Problem details:
Word for word, restate the lines of the data from the first through the one containing "Q: What does PBE give for Ga2Al3P3As2", and nothing else.

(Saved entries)
DFT results

Measurements on InSe (P-6m2) find a band gap of 1.31 eV (4 K, near-band-edge photoluminescence peak).
Q: What does PBE0 give for epsilon-InSe (space group P-6m2)?
A: The calculated direct band gap is 1.598 eV.

Task: estimate the PBE+D3 result for Na4PNI2 (space group P3m1, #156) (remark: doubtful: it includes the strain energy of another functional's geometry).
Answer: E_form -0.80 eV atom⁻¹

In the lab, TaSe2 (P63/mmc) shows a band gap of 0 eV (a metal, no gap).
Q: What does optB88-vdW give for TaSe2 (space group P63/mmc, #194)?
A: The calculated band-gap energy is 0.00 eV.

Q: What does PBEsol give for NaKTa2O6 (space group R3, #146) (at 2 GPa)?
A: The electron effective mass is 0.42 m0.

Q: What does PBEsol give for GeSb2Se4 (space group I-4m2, #119)?
A: The unit-cell parameter a is 5.649 angstrom, the cell length c is 11.14 angstrom, the crystallographic density Dx is 5.903 g/cm^3, the average nearest-neighbor distance ⟨dNN⟩ is 2.791 angstrom, the minimum first-shell distance around Ge is 2.747 angstrom and the d_max from Ge to its first coordination shell is 2.825 angstrom.

Q: What does rev-vdW-DF2 give for GaBN2 (space group Pmm2, #25) (remark: doubtful)?
A: The direction-averaged hole mass mh (harmonic mean) is 0.680 m0.

Q: What does PET-OMat-S (machine-learned potential) give for TaSiC2 (space group P3m1, #156)?
A: The softest optical mode frequency at q = 0 (negative if unstable) is 45.71 1/cm.

Measurements on CdH2O2 (P-3m1) find a = 3.48, c = 4.67 Å (CdI2 type) and a density of 4.79 g/cm³ (given as specific gravity).
Task: estimate the r²SCAN+rVV10 result for CdH2O2 (space group P-3m1, #164).
Answer: unit-cell parameter a 3.511 angstrom, cell length c 4.551 angstrom, crystallographic density Dx 5.006 g/cm^3, average nearest-neighbor distance ⟨dNN⟩ 1.238 angstrom, minimum first-shell distance around O 0.969 angstrom and d_max from O to its first coordination shell 0.969 angstrom

Task: estimate the PBE result for InAlSb2 (space group R3m, #160).
Answer: E_form -0.13 eV atom⁻¹

Task: estimate the PBEsol result for Sc2AlN3 (space group P-3m1, #164) (-1.6% uniaxial strain along [0001]) (remark: without LO-TO splitting).
Answer: top zone-centre optical mode 704 1/cm

Q: What does PBE give for Ga2Al3P3As2 (space group Cm, #8) (-3% biaxial strain in the (100) plane)?
A: The unit-cell parameter a is 13.14 angstrom, the cell length b is 3.841 angstrom, the cell length c is 9.406 angstrom, the crystallographic density Dx is 3.658 g/cm^3, the average nearest-neighbor distance ⟨dNN⟩ is 2.365 angstrom and the minimum first-shell distance around Al is 2.350 angstrom.

Q: What does PBE give for ZrMo3Fe3Si6 (space group Cmm2, #35) (remark: not the ground state)?
A: The average DOS within approximately ±0.4 eV of the Fermi level is 0.641 states/eV per atom, the DOS spin polarization near EF is -14.56 % and the maximum spin magnetic moment on a single atom is 2.018 Bohr magnetons.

Reply:
DFT results

Measurements on InSe (P-6m2) find a band gap of 1.31 eV (4 K, near-band-edge photoluminescence peak).
Q: What does PBE0 give for epsilon-InSe (space group P-6m2)?
A: The calculated direct band gap is 1.598 eV.

Task: estimate the PBE+D3 result for Na4PNI2 (space group P3m1, #156) (remark: doubtful: it includes the strain energy of another functional's geometry).
Answer: E_form -0.80 eV atom⁻¹

In the lab, TaSe2 (P63/mmc) shows a band gap of 0 eV (a metal, no gap).
Q: What does optB88-vdW give for TaSe2 (space group P63/mmc, #194)?
A: The calculated band-gap energy is 0.00 eV.

Q: What does PBEsol give for NaKTa2O6 (space group R3, #146) (at 2 GPa)?
A: The electron effective mass is 0.42 m0.

Q: What does PBEsol give for GeSb2Se4 (space group I-4m2, #119)?
A: The unit-cell parameter a is 5.649 angstrom, the cell length c is 11.14 angstrom, the crystallographic density Dx is 5.903 g/cm^3, the average nearest-neighbor distance ⟨dNN⟩ is 2.791 angstrom, the minimum first-shell distance around Ge is 2.747 angstrom and the d_max from Ge to its first coordination shell is 2.825 angstrom.

Q: What does rev-vdW-DF2 give for GaBN2 (space group Pmm2, #25) (remark: doubtful)?
A: The direction-averaged hole mass mh (harmonic mean) is 0.680 m0.

Q: What does PET-OMat-S (machine-learned potential) give for TaSiC2 (space group P3m1, #156)?
A: The softest optical mode frequency at q = 0 (negative if unstable) is 45.71 1/cm.

Measurements on CdH2O2 (P-3m1) find a = 3.48, c = 4.67 Å (CdI2 type) and a density of 4.79 g/cm³ (given as specific gravity).
Task: estimate the r²SCAN+rVV10 result for CdH2O2 (space group P-3m1, #164).
Answer: unit-cell parameter a 3.511 angstrom, cell length c 4.551 angstrom, crystallographic density Dx 5.006 g/cm^3, average nearest-neighbor distance ⟨dNN⟩ 1.238 angstrom, minimum first-shell distance around O 0.969 angstrom and d_max from O to its first coordination shell 0.969 angstrom

Task: estimate the PBE result for InAlSb2 (space group R3m, #160).
Answer: E_form -0.13 eV atom⁻¹

Task: estimate the PBEsol result for Sc2AlN3 (space group P-3m1, #164) (-1.6% uniaxial strain along [0001]) (remark: without LO-TO splitting).
Answer: top zone-centre optical mode 704 1/cm

Q: What does PBE give for Ga2Al3P3As2 (space group Cm, #8) (-3% biaxial strain in the (100) plane)?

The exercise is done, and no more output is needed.